What the task asks: Every line of the records below that holds the word "volume" should be copied out.

___ Task inputs

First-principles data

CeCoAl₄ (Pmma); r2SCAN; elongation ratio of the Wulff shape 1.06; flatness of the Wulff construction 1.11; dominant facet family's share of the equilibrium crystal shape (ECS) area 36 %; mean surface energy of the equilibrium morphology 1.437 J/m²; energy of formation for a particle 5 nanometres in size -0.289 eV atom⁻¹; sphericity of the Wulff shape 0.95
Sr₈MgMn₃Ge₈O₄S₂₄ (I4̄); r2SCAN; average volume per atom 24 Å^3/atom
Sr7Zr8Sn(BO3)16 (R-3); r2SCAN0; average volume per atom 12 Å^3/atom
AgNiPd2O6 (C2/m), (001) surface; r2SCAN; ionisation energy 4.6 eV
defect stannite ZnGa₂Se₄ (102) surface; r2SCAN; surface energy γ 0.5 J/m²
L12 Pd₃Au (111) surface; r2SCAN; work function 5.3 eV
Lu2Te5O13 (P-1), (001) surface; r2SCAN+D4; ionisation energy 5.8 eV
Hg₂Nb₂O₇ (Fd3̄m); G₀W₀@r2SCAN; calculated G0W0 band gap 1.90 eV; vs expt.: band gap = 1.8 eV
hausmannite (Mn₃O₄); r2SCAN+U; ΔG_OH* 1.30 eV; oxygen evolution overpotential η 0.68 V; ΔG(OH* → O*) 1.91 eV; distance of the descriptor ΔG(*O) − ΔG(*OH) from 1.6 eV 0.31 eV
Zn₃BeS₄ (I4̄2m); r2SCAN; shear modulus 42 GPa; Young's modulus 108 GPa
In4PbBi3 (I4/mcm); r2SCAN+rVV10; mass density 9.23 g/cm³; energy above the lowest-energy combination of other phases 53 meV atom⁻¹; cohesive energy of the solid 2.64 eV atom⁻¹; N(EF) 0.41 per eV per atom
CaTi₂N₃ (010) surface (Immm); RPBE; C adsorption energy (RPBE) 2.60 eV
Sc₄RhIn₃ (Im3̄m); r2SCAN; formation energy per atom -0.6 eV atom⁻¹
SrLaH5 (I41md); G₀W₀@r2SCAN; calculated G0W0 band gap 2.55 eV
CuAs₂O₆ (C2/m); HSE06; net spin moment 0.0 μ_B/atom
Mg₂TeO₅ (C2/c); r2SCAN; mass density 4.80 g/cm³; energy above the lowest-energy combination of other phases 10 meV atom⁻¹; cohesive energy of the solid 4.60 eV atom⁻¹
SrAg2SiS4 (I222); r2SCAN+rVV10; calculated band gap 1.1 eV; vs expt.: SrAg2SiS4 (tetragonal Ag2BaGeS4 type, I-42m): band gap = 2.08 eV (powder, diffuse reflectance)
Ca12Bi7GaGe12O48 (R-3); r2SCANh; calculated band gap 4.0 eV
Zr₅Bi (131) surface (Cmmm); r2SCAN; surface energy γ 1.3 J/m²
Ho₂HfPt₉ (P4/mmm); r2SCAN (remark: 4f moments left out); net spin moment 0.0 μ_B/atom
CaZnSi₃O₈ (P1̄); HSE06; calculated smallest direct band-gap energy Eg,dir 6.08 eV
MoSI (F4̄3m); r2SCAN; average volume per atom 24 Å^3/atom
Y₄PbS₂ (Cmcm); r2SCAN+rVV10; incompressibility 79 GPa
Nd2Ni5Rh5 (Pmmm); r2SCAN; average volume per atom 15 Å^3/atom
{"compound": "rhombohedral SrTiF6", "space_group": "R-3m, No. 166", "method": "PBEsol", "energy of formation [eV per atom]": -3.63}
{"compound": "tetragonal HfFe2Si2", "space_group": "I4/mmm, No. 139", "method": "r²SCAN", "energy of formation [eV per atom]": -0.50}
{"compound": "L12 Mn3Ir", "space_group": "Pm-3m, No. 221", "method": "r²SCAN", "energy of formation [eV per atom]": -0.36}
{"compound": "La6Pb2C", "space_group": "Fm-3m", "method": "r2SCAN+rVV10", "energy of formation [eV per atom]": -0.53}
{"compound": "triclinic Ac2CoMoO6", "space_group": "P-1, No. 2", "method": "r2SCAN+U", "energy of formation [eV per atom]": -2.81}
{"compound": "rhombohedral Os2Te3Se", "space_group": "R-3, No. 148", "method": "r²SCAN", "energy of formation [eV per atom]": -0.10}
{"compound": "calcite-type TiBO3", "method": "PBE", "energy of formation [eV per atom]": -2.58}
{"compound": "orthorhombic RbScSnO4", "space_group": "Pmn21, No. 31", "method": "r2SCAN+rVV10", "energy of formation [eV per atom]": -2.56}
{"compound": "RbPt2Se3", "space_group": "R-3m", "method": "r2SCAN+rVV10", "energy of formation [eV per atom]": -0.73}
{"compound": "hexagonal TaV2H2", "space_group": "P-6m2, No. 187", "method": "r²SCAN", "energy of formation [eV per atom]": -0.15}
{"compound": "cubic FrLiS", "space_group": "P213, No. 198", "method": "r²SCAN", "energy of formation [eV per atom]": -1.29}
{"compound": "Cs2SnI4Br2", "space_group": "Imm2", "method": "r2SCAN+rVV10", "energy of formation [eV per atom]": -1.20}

______

Reply:
Sr₈MgMn₃Ge₈O₄S₂₄ (I4̄); r2SCAN; average volume per atom 24 Å^3/atom
Sr7Zr8Sn(BO3)16 (R-3); r2SCAN0; average volume per atom 12 Å^3/atom
MoSI (F4̄3m); r2SCAN; average volume per atom 24 Å^3/atom
Nd2Ni5Rh5 (Pmmm); r2SCAN; average volume per atom 15 Å^3/atom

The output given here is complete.